The head of the Colorado Republican Party touted the party’s slate of candidates as “problem-solvers” committed to lowering the cost of living and reducing crime, as the party prepares an election season push to snag offices currently held by Democrats.
“Unfortunately, the Democrats have consistently refused to solve Colorado’s worst problems, and they continue to make them worse,” GOP Chairwoman Kristi Burton Brown said at a Tuesday’s news conference outside the Mile High Station event venue in Denver.
She said Democrats shut down schools unnecessarily, “hiked taxes and fees,” and allowed violent crime to rise.
“Colorado voters are independent-minded people, people like us who want the right to make choices in our own lives. Unless we’re doing something that hurts someone else, we should have the freedom to make our own way. People across the state tell me that Democrats have stifled these choices,” Burton Brown said.
Republicans were marking one year since they unveiled their “Commitment to Colorado” legislative package of over 40 bills they said prioritized affordability, safety and expanded educational choice. Five of those bills passed the Legislature.
“As we stand here today, we are in no better position on those issues than we were a year ago due to the partisanship we witnessed in the legislative session,” Senate Minority Leader John Cooke said. Cooke and House Minority Leader Hugh McKean said they are optimistic that voters will elect a Republican majority in the General Assembly that will enact a more conservative agenda.
Republicans did not roll out a new agenda on Tuesday but reaffirmed the party’s pillar issues as affordability, education and crime reduction, once again calling out fentanyl.
Mostly, however, the news conference was an opportunity for Republican candidates to offer their stump speeches and present a unified front that toes the party line, after a bumpy summer that saw failed Republican candidates push false claims of primary election fraud.
“I’m proud to stand up and support every candidate here today as the professionals, entrepreneurs and problem-solvers that will bring their background and experience to the table to address the most challenging issues that Colorado faces today,” secretary of state candidate Pam Anderson said.
Anderson defeated indicted election denier Mesa County Clerk Tina Peters in the primary, and can now focus on differentiating herself from incumbent Democrat Jena Griswold instead of playing defense to the headline-grabbing Peters.
“This office should be held by a fair referee that will remain above the partisan fray,” she said. “We need a secretary of state that will stand shoulder to shoulder in the field with all of our competent local election officials to increase transparency and combat disinformation robustly, and not just in an election year.”
U.S. Senate candidate Joe O’Dea used his time to criticize the major climate, health and tax bill Democrats in the Senate passed over the weekend. He called the legislation, which Vice President Kamala Harris cast the tiebreaking vote for, a tax that “goes against everything we believe here in Colorado.” He did not mention the climate change and clean energy provisions in the bill.

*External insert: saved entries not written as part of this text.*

Neural-network predictions for possibly hypothetical materials (not simulated directly):

ML-r2SCAN with HSE06's shift predicts that amorphous TiO₂–Ga₂O₃–TeO₂ (70.2 mol% TiO₂, 19 mol% Ga₂O₃, 10.7 mol% TeO₂) (remark: a learned potential made the glass; this method failed a lab check) has an estimated E_Tauc of 3.99 eV.
ML-r2SCAN with HSE06's shift gives amorphous Si₀.₅₈Al₀.₃₁Ca₀.₁₁O₁.₃₅N₀.₂₆ (remark: a learned potential made the glass; this method failed a lab check) an estimated E_Tauc of 5.86 eV.
ML-r2SCAN+rVV10 with HSE06 band edges gives an arsenic antisite on the indium site in ordered InAs₀.₅P₀.₅ (space group Cmmm, No. 65) (remark: further charges may be stable) an ε(−/0) − Ev of 1.26 eV.
ML-r2SCAN+rVV10 with HSE06 band edges predicts that a tellurium self-interstitial in ordered Mg₀.₅Zn₀.₅Te (space group Pmn2₁, No. 31) (remark: further charges may be stable) has an ε(0/+) − Ev of 0.29 eV.
ML-r2SCAN+rVV10 with HSE06 band edges gives fluorine at the sulfur position in BiPS₄ (space group Ibca, No. 73) (at the chemical potential limit most favorable to the defect) (remark: further charges may be stable) a midgap formation energy of 0.03 eV.
ML-r2SCAN with hybrid band edges predicts that a film of NbO₁.₈₂N₀.₄₅ on WSe₂ monolayer (remark: a learned potential made the glass; this method failed a lab check) has a conduction-band edge of Nb₁O₁.₈₂N₀.₄₅ above that of WSe₂ of -0.64 eV.
ML-DFT-r2SCAN predicts that a dilute Al impurity in Pt has an enthalpy of solution from the pure element of -2.96 eV.
ML-DFT-r2SCAN predicts that LaCaRh (space group P2₁/c, No. 14) has an unscreened plasma frequency of 1.89 eV.
ML-DFT-PBEsol gives TaCoB₂ (space group Pnma, No. 62) an E_f of -0.70 eV per atom.
ML-DFT-r2SCAN gives Ca₂Sc₂SiO₇ (space group P2₁, No. 4) an average lattice thermal conductivity κL at 300 K without isotope scattering (Boltzmann transport equation, r2SCAN) of 2.05 W/m-K.
ML-DFT-r2SCAN gives Rh₃ZnCu₂ (106) (space group P4/mmm, No. 123) an E_surf of 1.91 J/m2.
ML-DFT-r2SCAN gives the Pd_In + In_Pd antisite pair in Sr₃PdIn (space group C2/m, No. 12) (charge: 0) a site-exchange energy for two neighboring atoms of 0.66 eV.
ML-DFT-HSE06 gives the (001) surface of RbFeS2 (space group Immm) (from the bulk band edges) an ionization potential (IP) of 4.83 eV.
ML-HSE06 + SOC gives the Si₁₋ₓGeₓ (x = 0.71875)–In₀.₇₅Al₀.₂₅As₀.₀₆₂₅P₀.₉₃₇₅ heterointerface on a (110) Ge substrate (remark: this method failed a lab check) a valence-band edge of Si₀.₂₈₁₂₅Ge₀.₇₁₈₇₅ above that of In₀.₇₅Al₀.₂₅As₀.₀₆₂₅P₀.₉₃₇₅ of 0.77 eV.
ML-r2SCAN+rVV10 gives orthorhombic Al₄CO₄(010) with a pyrochlore Ca₂Ta₂O₇(100) overlayer, fit 2 (remark: this method failed a lab check) an ideal work of separation of 1.61 J/m2.
ML-r2SCAN with HSE06's shift gives amorphous Se18S82 (remark: a learned potential made the glass; this method failed a lab check) an estimated E_Tauc of 2.26 eV.
ML-r2SCAN+rVV10 predicts that SbAsTe₃ (space group C2/m, No. 12) has an E_f of -0.02 eV per atom.
an ML model of a learned potential predicts that amorphous Ge28As25Sb8S39 has a density of 3.88 g/cm^3.
ML-DFT-r2SCAN gives AuSb (space group Pmm2, No. 25) an estimated band gap of 0.00 eV.
an ML model of the study of a defect (r2SCAN, against HSE06's band edges) gives an interstitial hydrogen atom in ZnBe₃Te₄ (space group P-4m2, No. 115) (remark: further charges may be stable) a ΔEf of the defect at midgap under optimal growth conditions for its formation of 1.64 eV.
ML-r2SCAN+rVV10 gives bilayer TaRhTe4 (remark: this method failed a lab check) a W_sep of 0.356 J/m2.
ML-r2SCAN+rVV10 predicts that Co(10-10)/ZrS₃ monolayer has a Wad (unrelaxed) of 3.31 J/m2.
ML-r2SCAN+rVV10 gives PtGa₄Bi₂ (space group P2₁/c, No. 14) an E_f of -0.17 eV per atom.
ML-r2SCAN, quasi-harmonic to first order gives BaNb₈Sb₇O₇ (space group Cmce, No. 64) a r²SCAN orientation-averaged coefficient of linear thermal expansion at 300 K of 9.0 ppm/°C.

“Working Americans right now, in a recession, can’t afford a tax. That’s my main beef with it. We don’t need to be spending more money and collecting it from working Americans here in Colorado,” he said.
The nonpartisan Committee for a Responsible Federal Budget determined that once fully phased in, the legislation would actually cut net taxes by about $2 billion per year due to expanded credits for climate and energy.
Gubernatorial candidate Heidi Ganahl, attorney general candidate John Kellner, treasurer candidate Lang Sias, 7th Congressional District candidate Erik Aadland, 8th Congressional District candidate Barbara Kirkmeyer, Board of Education candidate Dan Maloit and Advance Colorado president Michael Fields also spoke.
In a response to Tuesday’s GOP press event, the Colorado Democratic Party asserted that Tuesday’s event and rhetoric was an attempt to distract voters from the party’s stance on things like abortion and climate change.
“The Colorado GOP is out of touch with what Coloradans need, and is only offering a far-right, failed agenda: taking away the freedom from women to make their own decisions, denying climate change, and growing tax cuts that benefit the wealthy and make things tougher for working families,” Chairwoman Morgan Carroll said in a statement.